The bureau was prominent among the exhibitors of the DefExpo India 2004 international show, underway in New Delhi, February 4 into 7.
The Rubin was exhibiting, among other items, the Amur 950 submarine, and a dummy of the trailblazing diesel electric Amur 1650. The latter is incomparably superior to, let say, France's Scorpain, Mr. Ovdienko proudly remarked.
Top-notch Indian naval officers were gasping at the Amurs on show. They spectacularly supercede previous-generation submarines for battle efficiency, what with the latest arms - in particular, assault missiles, to say nothing of super-powerful engines and unprecedented speed. The Amur can stay under water for very long, and is sensationally secretive as it makes no more noise than waves splashing.
Rubin spokesmen used the show to negotiate with India's Larson & Tubra shipbuilders, anxious to make Russian-designed subs on license. These initial contacts are in keeping with Indian governmental policies for long-term progress of military technological partnerships.

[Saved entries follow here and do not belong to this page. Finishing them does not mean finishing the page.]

When W$_{\mathrm{i}}$ in monoclinic HfO$_{2}$ (charge +1, spin 1/2, about C1 symmetry, nucleus: Hf with 7 O at 2.04 to 2.26 Å, 4.94 Å from the atom with the most spin) is calculated with PBEsol on HSE06 geometries, the net spin on the atom (in its Voronoi cell) is 0.009 electrons.

We ran DD-PBE0 on HSE06 geometries on Ta on Si's site in diamond cubic Si (space group Fd-3m) (charge 0, spin 1/2, about D2d symmetry, nucleus: Ta with 4 Si at 2.51 Å, part of the defect and with the most spin) and found that its net spin on the atom (in its Voronoi cell) is 0.645 electrons.

When Al$_{\mathrm{Si}}$–V$_{\mathrm{N}}$ in beta-Si$_{3}$N$_{4}$ (charge -1, spin 1/2, on the N site with 3 Si at a mean 1.73 Å, about Cs symmetry, nucleus: Si with 3 N at 1.76 to 1.78 Å, with the most spin) is calculated with DD-PBE0 on HSE06 geometries, the net spin on the atom (in its Voronoi cell) is 0.302 electrons.

We ran DD-PBE0 on HSE06 geometries on F$_{\mathrm{C}}$–V$_{\mathrm{C}}$ in 4H-SiC (4H polytype, charge 0, spin 1/2, on the quasi-cubic site of C and the quasi-cubic site of C, about C1 symmetry, nucleus: Si with 4 C at 1.85 to 1.90 Å, 2.9 Å from the atom with the most spin) and found that its net spin on the atom (in its Voronoi cell) is 0.027 electrons.

When As$_{\mathrm{Si}}$–N$_{\mathrm{O}}$ in alpha-quartz SiO$_{2}$ (space group P3$_{2}$21, #154) (charge +1, spin 1/2, about C1 symmetry, nucleus: Si with 3 O at 1.59 to 1.60 Å and 1 N at 1.76 Å, 1.76 Å from the atom with the most spin) is calculated with hybrid DFT (HSE06), the net spin on the atom (in its Voronoi cell) is -0.001 electrons, the net s spin on the atom (in its PAW sphere) is -0.004 electrons, the net p spin on the atom (in its PAW sphere) is -0.008 electrons and the net d spin on the atom (in its PAW sphere) is 0.002 electrons.

We ran hybrid DFT (HSE06) on F$_{\mathrm{O}}$–Li$_{\mathrm{Zn}}$ in InGaZnO$_{4}$ (space group P2/m, #10) (Ga and Zn ordered in rows, charge +2, spin 1, on the O site with 3 In and 1 Zn at a mean 2.12 Å, about C1 symmetry, nucleus: F with 1 Li at 2.04 Å and 3 In at 2.29 to 2.33 Å, part of the defect, 2.79 Å from the atom with the most spin) and found that its net spin on the atom (in its Voronoi cell) is 0.007 electrons and its net p spin on the atom (in its PAW sphere) is 0.008 electrons.

When H$_{\mathrm{i}}$–H$_{\mathrm{i}}$ in rutile TiO$_{2}$ (space group P4$_{2}$/mnm, #136) (charge +1, spin 1/2, about C1 symmetry, nucleus: Ti with 6 O at 1.99 to 2.04 Å, with the most spin) is calculated with DD-PBE0 on HSE06 geometries (remark: this charge is never the stable one), the net spin on the atom (in its Voronoi cell) is 0.589 electrons.

When V$_{\mathrm{O}}$–V$_{\mathrm{Si}}$ in sinoite (Si$_{2}$N$_{2}$O) (charge 0, spin 1, about C1 symmetry, nucleus: Si with 1 O at 1.63 Å and 3 N at 1.69 to 1.74 Å, 1.69 Å from the atom with the most spin, the higher in isotropic coupling's size of 2 such) is calculated with PBEsol on HSE06 geometries (remark: the ground state is unsure), the net spin on the atom (in its Voronoi cell) is 0.009 electrons.

When Cu$_{\mathrm{Si}}$ in zinc-blende SiGe (an ordered alloy, charge 0, spin 1/2, about Cs symmetry, nucleus: Si with 4 Ge at 2.40 Å, 6.07 Å from the atom with the most spin) is calculated with PBEsol on HSE06 geometries (remark: not the lowest state that a search found; not HSE06's ground state; probably depends on the cell's size; a mean over unlike nuclei or directions; sensitive to the k-mesh), the net spin on the atom (in its Voronoi cell) is 0.014 electrons.

We ran DD-PBE0 on HSE06 geometries on Ti$_{\mathrm{Hf}}$ in HfZrO$_{4}$ (space group Pc, #7) (polar orthorhombic phase, Hf and Zr in alternate (001) planes, charge -1, spin 1/2, about C1 symmetry, nucleus: Ti with 7 O at 2.03 to 2.42 Å, part of the defect and with the most spin) and found that its net spin on the atom (in its Voronoi cell) is 0.903 electrons.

To all appearances, Russia will build two or three vessels for India next to pass the project on to India. It is too early to expect a contract now-it takes Indians extremely long to make preparations for ventures of the kind, warns Igor Ovdienko.
Russian ships are not new to the Indian Navy. Its personnel knows them, and has a long record of sailing Russian vessels, so it is quite natural to expect Amur 1650s in India, he says.